[Extract provided Boundary: Start]
Example of using Terrier to index a TREC collection

Below, we give an example of using Terrier, in order to index WT2G, a standard TREC test collection. We assume that the operating system is Linux, and that the collection, along with the topics and the relevance assessments, is stored in the directory /local/ir.collections2/WT2G/.

#goto the terrier folder
cd terrier

#get terrier setup for using a trec collection
bin/trec_setup.sh /local/ir.collections2/WT2G/

#rebuild the collection.spec file correctly
find /local/ir.collections2/WT2G/ -type f | grep -v info > etc/collection.spec

#use In_expB2 DFR model for querying
echo uk.ac.gla.terrier.matching.models.In_expB2 > etc/trec.models

#use this file for the topcis
echo /local/ir.collections2/WT2G/info/info/topics.401-450.gz >> etc/trec.topics.list

#use this file for query relevance assessments
echo /local/ir.collections2/WT2G/info/qrels.trec8.small_web.gz >> etc/trec.qrels

#index the collection
bin/trec_terrier.sh -i

#add the language modelling indices
bin/trec_terrier.sh -i -l

#run the topics, with suggested c value 10.99 (see weighting_models.txt)
bin/trec_terrier.sh -r -c 10.99
#run topics again with query expansion enabled
bin/trec_terrier.sh -r -q -c 10.99
#run topics again, using language modelling instead of statistical models
bin/trec_terrier.sh -r -l

#evaluate the results in var/results/
bin/trec_terrier.sh -e

#display the Mean Average Precision
tail -1 var/results/*.eval
#MAP should be 
#PL2 Average Precision: 0.3140
[Extract provided Boundary: End]
» **Prompt 1**: Decide whether each of these statements agrees with the Terrier indexing example, answering yes or no and quoting the deciding words: (a) The operating system is taken to be Linux. (b) The c value suggested for running the topics is 8.99. (c) The results to be evaluated are in var/results/.
» **Prompt 2**: According to the Terrier indexing example, which command is given under the comment "index the collection"?
[Recorded information Boundary: Start]
# Local structure and the atoms' vibrations: RbCu2BO3, polymorph S3

The nominal charges in RbCu2BO3 are Rb +1, Cu +1, B +3 and O -2.

The phonons here are calculated in the learned interatomic potential that was used for the structure search.

Total scattering and X-ray absorption fine structure see distances between atoms, blurred by vibration. Neighbours tend to move together, so the blur is less than their separate motions would give. For two atoms joined by the unit vector d, the mean square relative displacement is σ² = d·U₁·d + d·U₂·d − 2⟨(d·u₁)(d·u₂)⟩, where U is an atom's own mean square displacement and the last term is summed over all the phonons with their phases.

## Polymorph S3

The phonons are the learned potential's, from a supercell of 2548 atoms and a mesh of 10×10×6 wave vectors. Distances are those of its static structure, with no thermal expansion.

### Near contacts

Each row is a set of contacts that symmetry makes equal, in the first shell of its two elements. Two elements are listed if their shortest distance is within 1.25 times the larger of their nearest-neighbour distances. A shell ends at the widest gap in their distances that begins within 1.35 times the shortest. σ² is in Å². The last column is the share of the two atoms' separate motion at 300 K that their moving together removes.

| Pair | Length (Å) | In the primitive cell | σ² at 20 K | σ² at 100 K | σ² at 200 K | σ² at 300 K | σ² at 450 K | σ² at 600 K | Correlation |
| --- | --- | --- | --- | --- | --- | --- | --- | --- | --- |
| B–O | 1.356 | 4 | 0.0020 | 0.0020 | 0.0021 | 0.0021 | 0.0022 | 0.0023 | 89% |
| B–O | 1.365 | 4 | 0.0021 | 0.0021 | 0.0021 | 0.0021 | 0.0022 | 0.0024 | 88% |
| B–O | 1.406 | 4 | 0.0023 | 0.0023 | 0.0023 | 0.0024 | 0.0025 | 0.0028 | 87% |
| Cu–O | 1.808 | 4 | 0.0020 | 0.0020 | 0.0022 | 0.0024 | 0.0030 | 0.0036 | 89% |
| Cu–O | 1.811 | 4 | 0.0020 | 0.0021 | 0.0022 | 0.0024 | 0.0030 | 0.0036 | 89% |
| Cu–O | 1.819 | 4 | 0.0020 | 0.0021 | 0.0022 | 0.0025 | 0.0030 | 0.0036 | 89% |
| Cu–O | 1.830 | 4 | 0.0021 | 0.0021 | 0.0023 | 0.0026 | 0.0032 | 0.0039 | 88% |
| Rb–O | 2.817 | 8 | 0.0058 | 0.0075 | 0.0117 | 0.0165 | 0.0240 | 0.0316 | 68% |
| Rb–O | 2.826 | 8 | 0.0059 | 0.0077 | 0.0120 | 0.0169 | 0.0246 | 0.0324 | 67% |

Where a shell is narrow, a measurement sees its thermal σ² and the static variance of its lengths added together. By kind, and split at any gap of over 0.2 Å, these are:

| Pair | Contacts in the primitive cell | Mean length (Å) | Static variance (Å²) | Thermal σ² at 20 K (Å²) | At 300 K | Range of lengths (Å) | Range of σ² at 300 K |
| --- | --- | --- | --- | --- | --- | --- | --- |
| B–O | 12 | 1.376 | 0.0005 | 0.0021 | 0.0022 | 1.356 to 1.406 | 0.0021 to 0.0024 |
| Cu–O | 16 | 1.817 | 0.0001 | 0.0020 | 0.0025 | 1.808 to 1.830 | 0.0024 to 0.0026 |
| Rb–O | 16 | 2.822 | 0.0000 | 0.0059 | 0.0167 | 2.817 to 2.826 | 0.0165 to 0.0169 |

The mean σ² of each kind of near contact in S3. A stiff bond has a small value that rises slowly.

### Pair distribution

Every pair within 13.5 Å adds a Gaussian of variance σ² at its distance. With ρᵢⱼ(r) the pairs of two elements per Å and per atom, each counted from both of its atoms, ρ the atoms per Å³ and w an element's weight, G(r) = Σ wᵢ·wⱼ·ρᵢⱼ(r)/(⟨w⟩²·r) − 4πr·ρ. Here ρ = 1/17.530. For X-rays w is taken as the atomic number, and for neutrons it is the natural element's scattering length in pymatgen's table. At 300 K, in 1/Å²:

| r (Å) | X-rays | neutrons |
| --- | --- | --- |
| 1.20 | −0.86 | −0.85 |
| 1.30 | −0.71 | 0.37 |
| 1.40 | −0.48 | 2.03 |
| 1.50 | −1.04 | −0.87 |
| 1.60 | −1.15 | −1.15 |
| 1.70 | −0.95 | −0.84 |
| 1.80 | 2.22 | 3.80 |
| 1.90 | −0.45 | −0.04 |
| 2.00 | −1.43 | −1.43 |
| 2.10 | −1.51 | −1.51 |
| 2.20 | −1.57 | −1.56 |
| 2.30 | −1.45 | −0.87 |
| 2.40 | −1.25 | 0.13 |
| 2.50 | −1.66 | −1.46 |
| 2.60 | −1.50 | −1.51 |
| 2.70 | −0.73 | −0.76 |
| 2.80 | 0.84 | 1.10 |
| 2.90 | 1.59 | 1.83 |
| 3.00 | 0.23 | −0.04 |
| 3.10 | −0.70 | −0.70 |
| 3.20 | −0.69 | −0.67 |
| 3.30 | −0.11 | −0.73 |
| 3.40 | 1.33 | −0.31 |
| 3.50 | 3.09 | 0.70 |
| 3.60 | 3.71 | 1.65 |
| 3.70 | 2.36 | 0.84 |
| 3.80 | 0.36 | −0.61 |
| 3.90 | −0.89 | −1.31 |
| 4.00 | −1.01 | −1.07 |
| 4.10 | −0.09 | 0.25 |
| 4.20 | −0.50 | −0.41 |
| 4.30 | −0.89 | −0.72 |
| 4.40 | −0.85 | −0.05 |
| 4.50 | −0.74 | 0.95 |
| 4.60 | −0.75 | 1.47 |
| 4.70 | −0.87 | 0.72 |
| 4.80 | −0.48 | 0.17 |
| 4.90 | 0.48 | 0.56 |
| 5.00 | 1.01 | 1.00 |
| 5.10 | 0.67 | 0.76 |
| 5.20 | 0.18 | 0.19 |
| 5.30 | 0.01 | −0.25 |
| 5.40 | −0.14 | −0.61 |
| 5.50 | −0.44 | −0.92 |
| 5.60 | −0.47 | −0.83 |
| 5.70 | −0.07 | −0.14 |
| 5.80 | −0.22 | 0.47 |
| 5.90 | −0.38 | 0.74 |
| 6.00 | −0.21 | 0.18 |
| 6.10 | 0.29 | 0.00 |
| 6.20 | 0.65 | 0.31 |
| 6.30 | 0.54 | 0.50 |
| 6.40 | 0.21 | 0.35 |
| 6.50 | −0.09 | −0.10 |
| 6.60 | −0.24 | −0.57 |
| 6.70 | −0.28 | −0.82 |
| 6.80 | −0.15 | −0.73 |
| 6.90 | 0.27 | −0.17 |
| 7.00 | 0.82 | 0.52 |
| 7.10 | 1.08 | 0.90 |
| 7.20 | 0.74 | 0.93 |
| 7.30 | 0.01 | 0.60 |
| 7.40 | −0.47 | 0.19 |
| 7.50 | −0.29 | −0.03 |
| 7.60 | 0.26 | −0.06 |
| 7.70 | 0.37 | −0.36 |
| 7.80 | −0.08 | −0.93 |
| 7.90 | −0.60 | −1.31 |
| 8.00 | −1.06 | −1.40 |

The reduced pair distribution function of S3 at 20 and 300 K, weighted for X-rays and for neutrons. The peaks' widths come from harmonic vibration alone, with no instrument's blur.

### Kinetic energies and isotopes

An atom's kinetic energy K is half of its share of every mode's energy, and its mean force constant is its mass times its mean square angular frequency. K exceeds the classical 3kT/2 by an amount that, when hot, goes as the force constant over the mass, so among one element's sites the stiffest draws the heavy isotopes most. Modes too soft to count elsewhere are given their classical energy here. For a nominal isotope one unit heavier than the element's mean mass m, whether or not it has one, ln β = (K/kT − 3/2)/(m + 1), to first order in the mass. For the first site below at 300 K that is (89.246/25.852 − 1.5)/(10.81 + 1) = 165.30×10⁻³. Between two phases at equilibrium the difference of their 1000 ln β is the vibrational part of the fractionation, per thousand. In the heaviest elements the nucleus's size matters more.

| Element | Atoms | Nearest neighbour (Å) | K at 20 K (meV) | K at 300 K | K at 600 K | Force constant (N/m) | 1000 ln β at 300 K | At 600 K |
| --- | --- | --- | --- | --- | --- | --- | --- | --- |
| B | 4 | 1.356 | 83.514 | 89.246 | 109.691 | 623 | 165.30 | 52.63 |
| O | 4 | 1.365 | 46.770 | 60.538 | 90.486 | 356 | 49.52 | 14.71 |
| O | 4 | 1.406 | 49.261 | 62.680 | 91.582 | 382 | 54.39 | 15.96 |
| O | 4 | 1.356 | 46.634 | 60.732 | 90.701 | 364 | 49.96 | 14.96 |
| Cu | 2 | 1.819 | 16.297 | 42.507 | 79.554 | 207 | 2.23 | 0.60 |
| Cu | 2 | 1.808 | 16.501 | 42.700 | 79.664 | 219 | 2.35 | 0.63 |
| Cu | 4 | 1.811 | 16.297 | 42.503 | 79.551 | 207 | 2.23 | 0.60 |
| Rb | 4 | 2.817 | 7.607 | 39.376 | 77.857 | 41 | 0.27 | 0.07 |

## Limits

As a test, six supercells were drawn from the harmonic phonons' own distribution of displacements, with zero-point motion. This is the rms force that the harmonic constants miss in them, as a share of the whole, at the first of 100, 300 and 600 K where it passes 40%. The test's supercell is smaller than the phonons', and has harmonic constants of its own. A large share need not shift an element's mean frequency much.

| T (K) | All atoms of S3 | B | O | Cu | Rb |
| --- | --- | --- | --- | --- | --- |
| 600 | 44% | 32% | 51% | 37% | 51% |

The motion is harmonic, so the peaks are symmetric. These values have no error bar of their own. For these phonons DFT's structure of S3 was relaxed afresh in the learned potential, which changed it by 9.4% in volume and up to 0.71 Å in an atom's place. The phonons are those of the result, which can differ from the search's structure too. With the force constants interpolated between the supercell's own wave vectors, S3 has imaginary modes down to 0.34i THz, which are left out of any sum that meets them. At q = (−1/13, 0, 3/13) in the conventional cell's reciprocal axes, interpolation gives 0.34i THz, and a supercell that holds that wave vector gives 0.34 THz. So that mode is an artefact of the interpolation. False softness tends to overstate the atoms' thermal motion, and makes other values that hang on the lowest modes less sure. In S3 44% of the rms force at 600 K isn't harmonic, so its values at that temperature and above are rough. No separate long-range electric term is added to the phonons, so the splitting of longitudinal from transverse optical modes is missing at Γ and rough near it. Neutrons are strongly absorbed by natural B, and that absorption is left out.
The table gives the tensor that results, in the axes above, each value as a mean over 0.02 eV. The complex index is n + ik = √ε, the absorption coefficient is α = 4πk/λ, and the reflectance face on is |(√ε − 1)/(√ε + 1)|². In the table n, k and α are those of the mean of the tensor's diagonal, and R is the mean over its three principal polarisations.

| Energy (eV) | ε₁ xx | ε₁ yy | ε₁ zz | ε₂ xx | ε₂ yy | ε₂ zz | n | k | α (1/µm) | R (%) |
| --- | --- | --- | --- | --- | --- | --- | --- | --- | --- | --- |
| 0.2 | -84.10 | -63.37 | -16.38 | 230.54 | 136.43 | 181.54 | 8.252 | 11.078 | 22.46 | 84.1 |
| 0.3 | -105.46 | -60.40 | -64.81 | 111.30 | 70.58 | 106.73 | 4.810 | 10.001 | 30.41 | 85.4 |
| 0.4 | -76.87 | -44.25 | -60.61 | 42.11 | 33.03 | 45.22 | 2.458 | 8.162 | 33.09 | 87.1 |
| 0.5 | -47.10 | -28.66 | -39.33 | 17.77 | 17.33 | 17.35 | 1.378 | 6.345 | 32.16 | 87.5 |
| 0.6 | -29.64 | -18.56 | -23.37 | 10.51 | 11.03 | 9.05 | 1.021 | 4.990 | 30.35 | 85.4 |
| 0.7 | -19.71 | -12.19 | -14.53 | 7.73 | 8.16 | 7.16 | 0.949 | 4.047 | 28.72 | 80.5 |
| 0.8 | -13.42 | -7.92 | -9.82 | 6.67 | 6.83 | 6.79 | 1.002 | 3.374 | 27.36 | 73.2 |
| 0.9 | -9.47 | -4.93 | -7.26 | 6.67 | 6.56 | 6.72 | 1.139 | 2.919 | 26.62 | 64.5 |
| 1.0 | -7.49 | -3.36 | -5.93 | 7.00 | 7.06 | 6.56 | 1.278 | 2.688 | 27.25 | 58.5 |
| 1.1 | -6.78 | -3.22 | -5.22 | 6.78 | 7.33 | 6.17 | 1.300 | 2.600 | 28.99 | 56.8 |
| 1.2 | -6.28 | -3.49 | -4.75 | 5.83 | 6.59 | 5.64 | 1.201 | 2.506 | 30.48 | 56.8 |
| 1.3 | -5.41 | -3.08 | -4.45 | 4.71 | 5.37 | 5.02 | 1.076 | 2.339 | 30.82 | 56.0 |
| 1.4 | -4.29 | -2.05 | -4.16 | 3.95 | 4.65 | 4.24 | 1.007 | 2.125 | 30.15 | 52.9 |
| 1.5 | -3.23 | -1.06 | -3.66 | 3.58 | 4.79 | 3.47 | 1.025 | 1.924 | 29.26 | 48.7 |
| 1.6 | -2.32 | -0.81 | -3.06 | 3.50 | 5.53 | 2.93 | 1.102 | 1.810 | 29.35 | 45.5 |
| 1.7 | -1.57 | -1.62 | -2.54 | 3.75 | 6.03 | 2.63 | 1.151 | 1.798 | 30.99 | 43.7 |
| 1.8 | -1.28 | -2.76 | -2.17 | 4.38 | 5.44 | 2.41 | 1.118 | 1.822 | 33.24 | 44.1 |
| 1.9 | -1.80 | -3.17 | -1.88 | 4.91 | 4.11 | 2.20 | 1.025 | 1.825 | 35.15 | 46.1 |
| 2.0 | -2.77 | -2.75 | -1.63 | 4.61 | 2.97 | 1.99 | 0.895 | 1.784 | 36.16 | 47.7 |
| 2.1 | -3.24 | -2.08 | -1.39 | 3.51 | 2.39 | 1.82 | 0.766 | 1.680 | 35.76 | 47.7 |
| 2.2 | -2.93 | -1.53 | -1.20 | 2.44 | 2.20 | 1.69 | 0.687 | 1.536 | 34.25 | 46.1 |
| 2.3 | -2.31 | -1.22 | -1.06 | 1.84 | 2.16 | 1.55 | 0.660 | 1.402 | 32.69 | 43.8 |
| 2.4 | -1.76 | -1.06 | -0.94 | 1.57 | 2.08 | 1.38 | 0.649 | 1.293 | 31.44 | 41.2 |
| 2.5 | -1.31 | -0.89 | -0.79 | 1.43 | 1.99 | 1.21 | 0.649 | 1.191 | 30.19 | 38.0 |
| 2.6 | -0.90 | -0.80 | -0.64 | 1.40 | 1.97 | 1.07 | 0.667 | 1.108 | 29.20 | 34.2 |
| 2.7 | -0.60 | -0.86 | -0.51 | 1.53 | 1.88 | 0.93 | 0.683 | 1.059 | 28.99 | 31.5 |
| 2.8 | -0.56 | -0.87 | -0.36 | 1.71 | 1.60 | 0.79 | 0.668 | 1.022 | 29.01 | 30.8 |
| 2.9 | -0.69 | -0.69 | -0.19 | 1.66 | 1.31 | 0.66 | 0.632 | 0.960 | 28.23 | 29.6 |
| 3.0 | -0.69 | -0.42 | -0.01 | 1.41 | 1.21 | 0.58 | 0.614 | 0.866 | 26.33 | 26.1 |
| 3.1 | -0.47 | -0.26 | 0.16 | 1.22 | 1.24 | 0.54 | 0.641 | 0.777 | 24.43 | 21.5 |
| 3.2 | -0.27 | -0.25 | 0.29 | 1.24 | 1.25 | 0.51 | 0.681 | 0.734 | 23.81 | 18.3 |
[Recorded information Boundary: End]
» **Answer space 1**: (a) Yes: "We assume that the operating system is Linux". (b) No: "with suggested c value 10.99". (c) Yes: "evaluate the results in var/results/".

» **Answer space 2**: bin/trec_terrier.sh -i